• Your assignment
Use the post about the first day of QCon New York 2014 to answer these short questions.
(a) On which dates do the tutorials take place?
(b) Which two items are listed under "New techniques"?
(c) Which company's people showed the writer a demo about monitoring oracle database?

• Given passage
= Beginning of Section =

Today, I attended the first day of QCON New York 2014 Conference. Here is a brief introduction of the conference:

 

Software is Changing the World. QCon empowers software development by facilitating the spread of knowledge and innovation in the developer community. A practitioner-driven conference, QCon is designed for technical team leads, architects, engineering directors, and project managers who influence innovation in their teams.

 

QCon starts with 2 days of tutorials on Monday and Tuesday, June 9-10 followed by the full 3-day conference from Wednesday, June 11-13. The conference will feature over 100 speakers in 6 concurrent tracks daily covering the most timely and innovative topics driving the evolution of enterprise software development today. The setting is the beautiful, centrally-located Marriott at Brooklyn Bridge in New York City.

 

The main reason I attend this conference is to know the industry trend in the software and service development, learning more people use bigdata and machine learning techniques in there services and find existing Microsoft customer and understand their user cases.

 

Here is the highlight of day 1 of the conference.  In Day one, we have 6 sections running concurrently, they are

 

Hot Technologies behind Modern Finance

Continuous Delivery

The Hyperinteractive Client

Lean Product Design

Architectures you've always wondered about

Solutions Track

 

I am mostly involved in Continuous Delivery and Architectures you've always wondered about sections.  I will share the slides and talks (if possible) in later days

 

Highlight

Hot techniques:

  • Linked-in Kafka
  • Apache Zookeeper

 

New techniques:

  • Micro-services
  • Linux Container

 

Booths

  Application monitoring and NoSQL/other database techniques are dominate booths, nearly all booths are related to one of the techniques, which is also a

good indicator of what is hot in industry

 

Application Monitoring:

  • AppDynamic

  I knew AppDynamic from the popular slides "Call of Duty: Dev Ops".  AppDynamic is very popular company in term of monitoring customer's application. Their application performance management (APM) allow people to monitor hybrid environemnts with Java, .Net and PHP (and a wide list of environments).  The people showed

me a  demo about how they monitor oracle database and do performance troubleshooting on wait stats,  poor query plans, etc.  Which remind me that our SQL Azure's performance monitoring is not as great as we should.

 

 

  • Tibco Software Inc:  Real-time event-enabled solutions .

 

NoSQL databases:

 

Riak:  Key value store Yammer use it.  They are talking with Azure to hosting on Azure.  Moving to seattle soon.

= End of Section =

• Material supplied
= Beginning of Section =

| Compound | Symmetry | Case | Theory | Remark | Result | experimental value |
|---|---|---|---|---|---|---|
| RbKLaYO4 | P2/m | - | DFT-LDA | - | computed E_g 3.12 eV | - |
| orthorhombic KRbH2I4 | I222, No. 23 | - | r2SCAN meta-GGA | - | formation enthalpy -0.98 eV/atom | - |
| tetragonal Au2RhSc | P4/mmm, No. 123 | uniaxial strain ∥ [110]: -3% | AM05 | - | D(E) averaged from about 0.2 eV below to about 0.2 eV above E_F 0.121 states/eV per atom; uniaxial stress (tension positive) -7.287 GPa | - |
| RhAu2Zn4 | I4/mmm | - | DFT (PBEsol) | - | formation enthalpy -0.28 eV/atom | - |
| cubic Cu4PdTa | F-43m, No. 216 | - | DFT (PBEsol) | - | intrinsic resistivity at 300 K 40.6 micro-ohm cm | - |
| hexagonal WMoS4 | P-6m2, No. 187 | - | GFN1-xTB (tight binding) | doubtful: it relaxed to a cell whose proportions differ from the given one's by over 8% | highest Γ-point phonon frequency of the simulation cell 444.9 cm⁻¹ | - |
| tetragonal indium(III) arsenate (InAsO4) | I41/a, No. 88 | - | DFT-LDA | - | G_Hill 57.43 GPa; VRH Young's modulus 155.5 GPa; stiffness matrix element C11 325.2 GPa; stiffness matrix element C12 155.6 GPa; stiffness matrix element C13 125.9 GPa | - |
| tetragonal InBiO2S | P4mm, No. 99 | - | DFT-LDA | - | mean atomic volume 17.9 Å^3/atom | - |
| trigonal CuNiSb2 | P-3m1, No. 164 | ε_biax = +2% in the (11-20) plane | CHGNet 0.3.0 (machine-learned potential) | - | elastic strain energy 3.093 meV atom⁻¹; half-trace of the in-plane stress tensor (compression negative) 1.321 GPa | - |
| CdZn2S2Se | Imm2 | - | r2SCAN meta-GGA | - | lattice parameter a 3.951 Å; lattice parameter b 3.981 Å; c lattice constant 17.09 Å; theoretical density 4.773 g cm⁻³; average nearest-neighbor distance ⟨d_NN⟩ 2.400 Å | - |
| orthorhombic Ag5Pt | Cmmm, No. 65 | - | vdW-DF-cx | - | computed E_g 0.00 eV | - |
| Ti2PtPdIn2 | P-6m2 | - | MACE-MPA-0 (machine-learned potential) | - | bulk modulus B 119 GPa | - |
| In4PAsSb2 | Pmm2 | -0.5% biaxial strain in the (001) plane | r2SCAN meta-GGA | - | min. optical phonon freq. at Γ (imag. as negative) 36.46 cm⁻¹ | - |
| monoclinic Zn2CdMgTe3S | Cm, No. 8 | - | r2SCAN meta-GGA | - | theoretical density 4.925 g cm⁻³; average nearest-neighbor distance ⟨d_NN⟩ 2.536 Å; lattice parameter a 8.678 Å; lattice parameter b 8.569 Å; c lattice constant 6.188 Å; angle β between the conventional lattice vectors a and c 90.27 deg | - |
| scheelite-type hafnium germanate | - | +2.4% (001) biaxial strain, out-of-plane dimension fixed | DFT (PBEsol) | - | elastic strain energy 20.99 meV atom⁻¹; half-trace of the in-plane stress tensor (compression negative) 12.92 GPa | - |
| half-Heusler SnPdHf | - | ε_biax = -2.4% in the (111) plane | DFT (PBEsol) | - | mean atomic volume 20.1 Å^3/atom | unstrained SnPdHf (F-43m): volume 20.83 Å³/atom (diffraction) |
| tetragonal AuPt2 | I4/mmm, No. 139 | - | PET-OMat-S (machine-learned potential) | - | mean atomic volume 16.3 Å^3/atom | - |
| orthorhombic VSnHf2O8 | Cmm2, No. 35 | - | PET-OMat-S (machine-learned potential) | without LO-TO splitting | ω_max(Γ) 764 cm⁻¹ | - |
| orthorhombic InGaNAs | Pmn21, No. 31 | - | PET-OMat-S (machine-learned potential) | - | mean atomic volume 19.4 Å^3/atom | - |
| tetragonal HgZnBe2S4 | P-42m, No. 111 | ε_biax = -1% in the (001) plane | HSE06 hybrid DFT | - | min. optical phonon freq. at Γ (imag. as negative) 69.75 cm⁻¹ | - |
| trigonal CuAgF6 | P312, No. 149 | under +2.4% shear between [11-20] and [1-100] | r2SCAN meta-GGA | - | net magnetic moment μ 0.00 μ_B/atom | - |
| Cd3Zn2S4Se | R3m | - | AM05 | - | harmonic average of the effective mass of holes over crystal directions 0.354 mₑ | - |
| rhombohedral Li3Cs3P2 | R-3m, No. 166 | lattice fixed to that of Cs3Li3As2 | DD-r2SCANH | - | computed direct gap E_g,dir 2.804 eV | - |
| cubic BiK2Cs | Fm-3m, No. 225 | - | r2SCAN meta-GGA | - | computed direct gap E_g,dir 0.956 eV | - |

= End of Section =
= Beginning of Section =

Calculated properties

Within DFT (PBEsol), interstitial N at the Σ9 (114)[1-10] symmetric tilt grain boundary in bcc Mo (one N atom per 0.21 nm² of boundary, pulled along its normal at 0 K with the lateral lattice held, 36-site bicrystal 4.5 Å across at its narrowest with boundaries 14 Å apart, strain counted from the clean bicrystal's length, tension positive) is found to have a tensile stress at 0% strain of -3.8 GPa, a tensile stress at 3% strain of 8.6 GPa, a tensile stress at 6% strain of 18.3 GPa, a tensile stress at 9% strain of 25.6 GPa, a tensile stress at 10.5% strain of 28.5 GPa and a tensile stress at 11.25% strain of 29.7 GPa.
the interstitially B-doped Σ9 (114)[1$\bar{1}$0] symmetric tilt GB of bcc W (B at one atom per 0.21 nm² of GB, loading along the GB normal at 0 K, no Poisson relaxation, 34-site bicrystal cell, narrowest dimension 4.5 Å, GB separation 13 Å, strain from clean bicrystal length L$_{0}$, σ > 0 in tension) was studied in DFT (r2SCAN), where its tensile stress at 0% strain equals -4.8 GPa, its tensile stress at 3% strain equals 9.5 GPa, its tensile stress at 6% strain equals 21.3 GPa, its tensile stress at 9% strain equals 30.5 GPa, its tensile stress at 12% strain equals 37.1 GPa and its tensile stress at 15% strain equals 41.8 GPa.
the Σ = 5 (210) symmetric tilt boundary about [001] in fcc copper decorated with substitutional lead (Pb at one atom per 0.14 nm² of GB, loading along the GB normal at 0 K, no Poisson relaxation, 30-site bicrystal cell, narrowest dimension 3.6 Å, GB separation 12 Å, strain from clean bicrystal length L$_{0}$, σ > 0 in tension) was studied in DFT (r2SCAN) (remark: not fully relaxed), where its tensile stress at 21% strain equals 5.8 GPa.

= End of Section =
= Beginning of Section =

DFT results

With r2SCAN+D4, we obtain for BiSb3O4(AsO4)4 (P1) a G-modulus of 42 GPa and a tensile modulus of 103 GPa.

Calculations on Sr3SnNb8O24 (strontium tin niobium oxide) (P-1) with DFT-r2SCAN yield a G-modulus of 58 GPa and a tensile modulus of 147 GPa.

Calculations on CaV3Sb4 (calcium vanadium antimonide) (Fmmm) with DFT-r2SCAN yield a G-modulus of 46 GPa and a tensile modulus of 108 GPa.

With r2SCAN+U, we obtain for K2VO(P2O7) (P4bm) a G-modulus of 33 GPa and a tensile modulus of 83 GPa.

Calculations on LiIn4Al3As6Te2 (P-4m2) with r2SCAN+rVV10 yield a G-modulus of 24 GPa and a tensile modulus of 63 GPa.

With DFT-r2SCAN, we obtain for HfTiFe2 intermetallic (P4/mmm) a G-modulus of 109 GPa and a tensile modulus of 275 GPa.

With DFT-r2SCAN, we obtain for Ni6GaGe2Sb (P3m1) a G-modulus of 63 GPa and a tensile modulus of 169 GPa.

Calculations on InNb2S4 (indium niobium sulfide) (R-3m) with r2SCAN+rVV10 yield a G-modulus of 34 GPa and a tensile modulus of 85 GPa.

= End of Section =

• Response to the task
(a) June 9-10
(b) Micro-services and Linux Container
(c) AppDynamic